— PROBLEM REQUIREMENTS —
Using the forum thread on PutHive3Streaming errors in NiFi, answer the following:
(a) Which NIFI version is listed?
(b) How many of the 50 hive table loads fail with the error?
(c) What transaction ID (txnid) does the ERROR log entry report as already aborted?

— EXCERPTED PASSAGE —

Support Questions
Find answers, ask questions, and share your expertise

NIFI : PutHive3Streaming Transaction state is not OPEN. Missing beginTransaction

Explorer

NIFI version 1.16.1

nifi-hive3-nar-1.16.2

 

While loading data to hive tables using PutHive3Streaming, some of the tables loads are getting failed with errors. I tried to change commit size, it didn't help.  out of 50 hive table loads only 5 gets failed with this error and this is repeatable. Record count for these tables are less than 1Million.

 

2022-06-21 09:53:23,114 ERROR [Timer-Driven Process Thread-21] o.a.n.processors.hive.PutHive3Streaming PutHive3Streaming[id=9c9e3916-2000-1698-a0da-2dc44149819f] Aborted transaction cannot be committed: Transaction txnid:10346416 already aborted
org.apache.nifi.processors.hive.PutHive3Streaming$ShouldRetryException: Aborted transaction cannot be committed: Transaction txnid:10346416 already aborted
at org.apache.nifi.processors.hive.PutHive3Streaming.lambda$onTrigger$0(PutHive3Streaming.java:512)
at java.security.AccessController.doPrivileged(Native Method)
at javax.security.auth.Subject.doAs(Subject.java:360)
at org.apache.hadoop.security.UserGroupInformation.doAs(UserGroupInformation.java:1662)
at org.apache.nifi.processors.hive.PutHive3Streaming.onTrigger(PutHive3Streaming.java:412)
at org.apache.nifi.processor.AbstractProcessor.onTrigger(AbstractProcessor.java:27)
at org.apache.nifi.controller.StandardProcessorNode.onTrigger(StandardProcessorNode.java:1283)
at org.apache.nifi.controller.tasks.ConnectableTask.invoke(ConnectableTask.java:214)
at org.apache.nifi.controller.scheduling.TimerDrivenSchedulingAgent$1.run(TimerDrivenSchedulingAgent.java:103)

— EXERCISE DATA —
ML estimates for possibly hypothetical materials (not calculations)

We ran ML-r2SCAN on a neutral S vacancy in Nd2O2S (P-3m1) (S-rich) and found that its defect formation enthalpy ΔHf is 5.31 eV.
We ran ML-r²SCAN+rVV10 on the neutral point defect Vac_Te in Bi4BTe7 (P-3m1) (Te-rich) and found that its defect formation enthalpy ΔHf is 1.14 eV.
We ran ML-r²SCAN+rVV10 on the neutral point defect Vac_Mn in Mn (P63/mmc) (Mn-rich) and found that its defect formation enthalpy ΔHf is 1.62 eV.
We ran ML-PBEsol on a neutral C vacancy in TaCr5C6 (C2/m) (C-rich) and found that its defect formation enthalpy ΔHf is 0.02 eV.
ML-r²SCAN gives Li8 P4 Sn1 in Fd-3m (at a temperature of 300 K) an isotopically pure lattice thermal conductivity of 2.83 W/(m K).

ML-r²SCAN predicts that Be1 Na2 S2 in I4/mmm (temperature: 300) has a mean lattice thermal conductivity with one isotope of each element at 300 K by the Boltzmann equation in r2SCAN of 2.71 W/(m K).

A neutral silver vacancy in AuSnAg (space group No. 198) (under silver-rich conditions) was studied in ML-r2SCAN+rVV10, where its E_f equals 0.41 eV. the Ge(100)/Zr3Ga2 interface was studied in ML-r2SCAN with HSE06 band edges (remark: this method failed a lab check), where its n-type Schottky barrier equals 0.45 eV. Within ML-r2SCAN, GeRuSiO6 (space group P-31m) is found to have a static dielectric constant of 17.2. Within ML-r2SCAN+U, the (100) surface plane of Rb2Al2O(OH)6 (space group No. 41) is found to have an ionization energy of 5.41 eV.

---

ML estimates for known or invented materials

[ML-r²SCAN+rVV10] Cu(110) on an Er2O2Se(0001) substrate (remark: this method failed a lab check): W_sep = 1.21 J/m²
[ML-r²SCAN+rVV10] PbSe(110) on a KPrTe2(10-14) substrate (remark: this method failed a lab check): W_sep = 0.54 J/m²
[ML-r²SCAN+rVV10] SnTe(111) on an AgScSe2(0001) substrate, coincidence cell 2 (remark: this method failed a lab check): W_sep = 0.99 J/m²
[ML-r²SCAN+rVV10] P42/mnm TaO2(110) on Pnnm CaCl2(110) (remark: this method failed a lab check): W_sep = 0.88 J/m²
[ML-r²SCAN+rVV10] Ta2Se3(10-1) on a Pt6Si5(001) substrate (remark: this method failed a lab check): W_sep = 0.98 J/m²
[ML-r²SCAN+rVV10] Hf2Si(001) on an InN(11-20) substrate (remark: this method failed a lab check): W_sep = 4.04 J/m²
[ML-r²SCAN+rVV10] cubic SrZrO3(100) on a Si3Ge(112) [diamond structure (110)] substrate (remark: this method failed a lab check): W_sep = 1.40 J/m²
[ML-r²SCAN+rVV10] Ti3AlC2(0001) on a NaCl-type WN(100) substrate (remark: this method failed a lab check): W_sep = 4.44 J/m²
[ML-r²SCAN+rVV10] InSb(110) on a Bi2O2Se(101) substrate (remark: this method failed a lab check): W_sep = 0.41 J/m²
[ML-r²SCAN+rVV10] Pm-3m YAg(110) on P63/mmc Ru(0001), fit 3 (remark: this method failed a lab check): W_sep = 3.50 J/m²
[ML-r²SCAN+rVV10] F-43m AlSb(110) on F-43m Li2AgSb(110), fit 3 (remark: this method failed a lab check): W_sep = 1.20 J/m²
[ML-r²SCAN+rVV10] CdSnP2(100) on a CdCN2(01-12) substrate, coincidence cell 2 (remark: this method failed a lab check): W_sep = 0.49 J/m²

— EXERCISE RESPONSE —
(a) 1.16.1
(b) 5
(c) 10346416